Digital twins. A twin is a test rig: a physics-grounded replica where you rehearse a change before it touches the floor. Deloitte’s store-scanning example — building an interior-design and training environment from an actual store — is a twin doing exactly this job. And a twin is only ever as good as the sensor feed beneath it, which is precisely why it sits on top of the Sense layer rather than beside it. No instrumentation, no useful twin.

Layer 3 — Act

Collaborative robotics and autonomous logistics. This is where physical AI moves mass in the real world, and where a mistake has a blast radius measured in injuries and downtime, not dashboard noise. Cobots need the Sense layer to perceive their surroundings and the Simulate layer to rehearse before they act. Deploy them without both and you are commissioning the moving parts of an engine before the wiring is run and the gauges work.

The frontier — Smart materials (7%)

Genuinely early. Worth watching, worth a research line if it’s core to your industry, not worth a place on the critical path. Treat the 7% as honesty, not pessimism.

The robotics trap

Here’s the non-obvious part. Collaborative robotics ranks second on belief — one point off the top. Read the chart top-down and it’s your second pilot. Read it as a dependency graph and it’s your third phase. The capability leaders are most eager to deploy is the one that depends on the two layers most of them haven’t finished building.

I’ve watched this pattern repeat across four platform shifts. In the move from mainframe to client-server, everyone wanted the rich graphical front end and ended up rebuilding the network and the database underneath it. In the shift to cloud, everyone wanted lift-and-shift and discovered they’d skipped the landing zone and identity model. The most visible layer is almost never the one you commission first. Physical AI has the same shape: robots are the turbines; sensors and twins are the wiring and the instrumentation. You don’t spin the turbine before the gauges read true.

Deloitte’s chart ranks physical AI by what leaders believe. Your delivery plan should rank it by what everything else depends on. Those are rarely the same order.

How to sequence on Monday

A practical reading of Figure 11 for whoever is holding the delivery plan:

  1. Instrument before you automate. Stand up the Sense layer first — monitoring, security telemetry, IoT feeds. It pays for itself and it is the data foundation everything above it consumes.
  2. Build the twin before you trust the robot. No autonomous action reaches the floor until a physics-grounded twin can rehearse it. The twin is your safety case, not a nice-to-have.
  3. Treat robotics as a phase-three capability, whatever its survey rank. Gate it explicitly on the maturity of the two layers beneath it.
  4. Ring-fence the frontier. Smart materials and the long tail get a research budget and a watching brief, not a delivery milestone.
  5. Re-run the question inside your own walls. Don’t sequence off a cross-industry average — ask your own operators which layer is weakest today. The 21% headline belongs to someone else’s industry; your constraint is local.

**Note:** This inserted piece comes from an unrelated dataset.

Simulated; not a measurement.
{"formula": "RbMnP3O9", "space_group": "Pnma", "property": "relaxed structure and formation energy", "method": {"name": "r²SCAN+U (U = 1.7 eV on Mn)", "program": "dft", "known_error": "On oxides and halides with a U in our tests, it missed measured formation enthalpies by 0.03 eV per atom and volumes by 1% on average. Its competing phases and elements may have used any of our builds. Put on one zero, their energies agreed within 0.13 meV per atom in nine of ten, but about one magnetic run in fifty ended in another state."}, "notes": ["A learned potential took the relaxation's first steps, and DFT finished it. No distortion of lower symmetry was looked for, except any that an order of spins or orbitals brings, so the crystal may be unstable against one.", "The hull is built from a list of measured and predicted phases of these elements, in the same method. Most of those were relaxed by a learned potential and then loosely by DFT, which in a few left the potential's cell as it was.", "The energies of the metals with a U, and of O₂, F₂ and Cl₂, each have a shift that is fitted to measured formation enthalpies.", "A label such as P1 counts that element's sites, in the structure's order.", "The formation energy is relative to bcc Rb, Mn's fitted energy, black P (measured enthalpies usually start from red P or else from white P, which lies higher) and O₂'s fitted energy.", "In our tests on oxides of divalent Mn or Ni, the gap in r²SCAN with a U was mostly too narrow, by up to 1.8 eV.", "r²SCAN+U can choose the wrong magnetic order, or give one to a crystal that really has none."], "caution": "Some of these results are doubtful; see the notes after them.", "structure": {"cell": {"a": 9.477, "b": 7.371, "c": 12.204}, "sites": [["Rb", "4c", 0.0973, 0.25, 0.085], ["Mn", "4c", 0.4856, 0.25, 0.7161], ["P", "4c", 0.202, 0.25, 0.5446], ["P", "8d", 0.2464, 0.0472, 0.3488], ["O", "4c", 0.0974, 0.25, 0.6337], ["O", "4c", 0.2913, 0.25, 0.312], ["O", "4c", 0.3568, 0.25, 0.5672], ["O", "8d", 0.1199, 0.0531, 0.8698], ["O", "8d", 0.1427, 0.5224, 0.2682], ["O", "8d", 0.1673, 0.0817, 0.4636]], "relaxed_in": "r²SCAN+U (U = 1.7 eV on Mn)", "before_relaxation": {"source": "a calculated one from the Materials Cloud three-dimensional crystals database, as copied in the data set Massive Atomic Diversity", "space_group": "Pnma", "cell": {"a": 9.43, "b": 7.363, "c": 12.134}, "sites": [["Rb", "4c", 0.0947, 0.25, 0.0851], ["Mn", "4c", 0.4855, 0.25, 0.7148], ["P", "4c", 0.2005, 0.25, 0.5455], ["P", "8d", 0.2453, 0.0459, 0.3484], ["O", "4c", 0.0953, 0.25, 0.6366], ["O", "4c", 0.2917, 0.25, 0.311], ["O", "4c", 0.3578, 0.25, 0.5672], ["O", "8d", 0.1193, 0.0553, 0.8705], ["O", "8d", 0.1408, 0.524, 0.2659], ["O", "8d", 0.1638, 0.0802, 0.4641]]}}, "values": {"formation_energy_eV_per_atom": -2.479, "energy_above_hull_meV_per_atom": 0, "band_gap_eV": 4.42, "gap_is_direct": false, "least_direct_gap_eV": 4.44, "density_g_per_cm3": 2.94, "volume_Å3_per_atom": 15.22, "magnetic_order": "antiferromagnetic", "kind_of_order_is_decided_in_this_method": false, "net_moment_μB_per_formula_unit": 0.0, "dimensions_of_bonding": 3, "is_polar": false, "nearest_neighbours_Å": {"P–O": 1.47, "Mn–O": 2.12, "Rb–O": 2.94}, "neighbours": {"Rb": "13 O at 2.94 to 3.72 Å [2 more O at 4.30 Å]", "Mn": "6 O at 2.12 to 2.20 Å [MnO₆ octahedron, angles 83 to 101°]", "P1 and P2": "4 O at 1.47 to 1.62 Å", "O1": "1 P at 1.47 Å and 1 Mn at 2.12 Å (P–O–Mn 168°)", "O2": "2 P at 1.62 Å (135° apart) and 2 Rb at 3.16 and 3.33 Å", "O3 and O5": "1 P at 1.48 to 1.49 Å, 1 Mn at 2.17 to 2.19 Å (P–O–Mn 135 to 147°) and 1 Rb at 2.94 to 3.04 Å", "O4": "1 P at 1.49 Å, 1 Mn at 2.20 Å (P–O–Mn 138°) and 2 Rb at 3.01 and 3.09 Å", "O6": "2 P at 1.61 and 1.62 Å (124° apart) and 1 Rb at 3.63 Å"}, "shortest_distances_of_other_pairs_Å": {"Rb–P": 3.73, "Rb–Mn": 3.82}, "lowest_mixture_of_other_formulas": [{"formula": "Rb2MnP4O12", "space_group": "P2_1/c", "share_of_atoms": 0.679, "formation_energy_eV_per_atom": -2.498, "structure_is_from": "the Materials Project"}, {"formula": "MnP2O6", "space_group": "C2/c", "share_of_atoms": 0.321, "formation_energy_eV_per_atom": -2.427}], "energy_above_that_mixture_meV_per_atom": -4}, "notes_on_the_results": {"notes": ["The lowest orders that were compared lie within 1 meV per magnetic atom of each other, so in this method the crystal would order only below about 10 K, if at all, unless other pairs of spins couple more strongly.", "Through its 6 O, Mn shares corners with 6 P. Through its 4 O, each P shares corners with 2 Mn and 2 P (P–O–P 124 to 135°). That count leaves out Rb.", "Another structure of this formula, one from OQMD in space group R3, lies 1 meV per atom below the crystal, which counts as a tie, and its volume is about 7% larger.", "The magnetic order is undecided, since the lowest states are too close to rank with confidence.", "The gap depends on the order: in r²SCAN+U and on the same k-points, another state, with a net moment of 2.5 μB per formula unit, has a gap that is 0.08 eV narrower.", "Occupations of the d shells' natural orbitals, out of 1 for each spin, with U = 1.7 eV on Mn: Mn, majority 1.00 × 3, 0.99 × 2 and minority 0.07 × 2, 0.02 × 3.", "The band gap is indirect, from the zone-boundary point k = (0, 0, 0.5) to Γ. At their nearest, the two edges' k-points lie 0.26 Å⁻¹ apart. The least direct gap lies at Γ. Here k is in the reciprocal axes of the conventional cell."]}, "run_times": {"relaxation_and_ground_state": ["The learned potential PET-OMat, first guess at the structure, which DFT may not use (56 atoms): 18 s on 4 vCPUs (AMD EPYC).", "r²SCAN+U single point, 16 runs (spin-polarised): from 12 s (56 atoms, 12 k-points, light settings) to 62 s (56 atoms, 54 k-points) on 16 vCPUs (AMD EPYC), summing to 6.9 min.", "r²SCAN+U relaxation (56 atoms, 12 k-points, spin-polarised, 6 steps): 37 s on 16 vCPUs (AMD EPYC).", "r²SCAN+U single point with band energies, 2 runs (56 atoms, 54 k-points, spin-polarised): 69 s (bands at 20 k-points) and 2.2 min (bands at 59 k-points) on 16 vCPUs (AMD EPYC).", "Together these used 2.9 vCPU-hours."]}}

The leaderboard isn’t useless. It tells you where the market’s confidence sits, and confidence moves budgets. But confidence is an input to your business case, not to your build order. Sequence by dependency, gate by readiness, and let belief argue for the funding — in that order.


The takeaway

  • Figure 11 measures belief, not readiness or sequence — three different axes that don’t align.
  • Read it as a dependency graph: Sense → Simulate → Act, with smart materials as a frontier bet.
  • Sensing (21%, 16%) and simulation (19%) are mature and foundational. Start there.
  • Collaborative robotics (20%) is second on belief but third in delivery order — it stands on the layers below it.
  • Sequence on your own weakest layer, not a cross-industry average.

Source: Deloitte, “State of AI in the Enterprise: The untapped edge,” Deloitte AI Institute, January 2026. Figure 11, “Types of physical AI expected to have the greatest impact,” n=3,235. The survey reached 3,235 business and IT leaders across 24 countries and six industries (August–September 2025). Available at deloitte.com/us/state-of-ai.